February 15, 2012 Comments off

[continued] When will the photographic window open to the landscape of truth?[i] It is in a moment of danger that the indexicality of the photograph goes beyond form, the image becomes an index of death. It is this shadow of death, looming over the event, that binds the image maker and the subject in the instance that the camera shutter clicks. Every portrait, or rather, every image produced under such conditions, needs to be also an image of the self, a self-portrait. It is only when the photographer and the subject share the same position within (and not vis à vis) the event that the distance between spectatorship and participation would elapse and the picture taken will be also the picture of the photographer him/herself. The photographer is commonly known to bear witness to the event, but this act of witnessing carries with itself the now-forgotten meaning of the word witness: martyr. In Waiting for Tear Gas, referring to similar concerns Allen Sekula writes “The rule of thumb for this sort of anti-photojournalism: no flash, no telephoto zoom lens, no gas mask, no auto-focus, no press pass and no pressure to grab at all costs the one defining image of dramatic violence. ” The photographer becomes a part of the crowd, moves with the crowd and shares their position. The image and the event become parts of a single entity, not one the documentation of the other. The photograph becomes the event.

Henry Fox Talbot, "Latticed window in Lacock Abbey", 1835

The moment of danger, seized in the photographic frame, also severs the ties between the photograph and the history of photography. As such the image does not signify a canonic progression of a formal dialectic, it will be a primal image, stripped from ontology, an image (as Benjamin puts it) “identical with the historical object.” In the period between the invention of photography and the introduction of snapshot, photography appropriated painterly aesthetics and established its position regarding the history of art. It is within these aesthetic conditions that the notion of a defining image [of an event] was produced. This defining image lends itself to the established aesthetic categories and systems of evaluation that preside over art history.

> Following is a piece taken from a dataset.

DFT results

| Compound | System | Functional | Remark | Formation energy from the clean slab per 2 N substituted for 3 O (NH3 consumed, H2O released, negative if exothermic) [eV] |
|---|---|---|---|---|
| isolated slab with 8 metal-atom layers built from bulk ferroelectric Pca21 Hf0.5Zr0.5O2 in the (011) orientation | polar axis c, Hf and Zr in alternate planes, with 1 × (3 O replaced by 2 N) on each face per 37 Å² cell | HSE06 on r2SCAN+rVV10 geometries | not checked against measurements; includes the effect of the field from its faces' net charge; rough, as the bare film leaves this phase | 4.570 |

It is only through a rupture between the photograph and its history that the historical moment could be seized and preserved in one unique image. This image, unburdened by the history of its medium becomes free from the chain of signification, the image ceases to be a text, and without the mediation of meaning, the subject and object will coincide in a “dialectical image.” Here, the photograph (technical image) becomes an image, as in the image before the era of art, an image emptied of words.

 


[i] Here I am not considering the indexicaliy of images of exchange, e.g. online shopping catalogues that provide an image of what the costumer receives in the mail.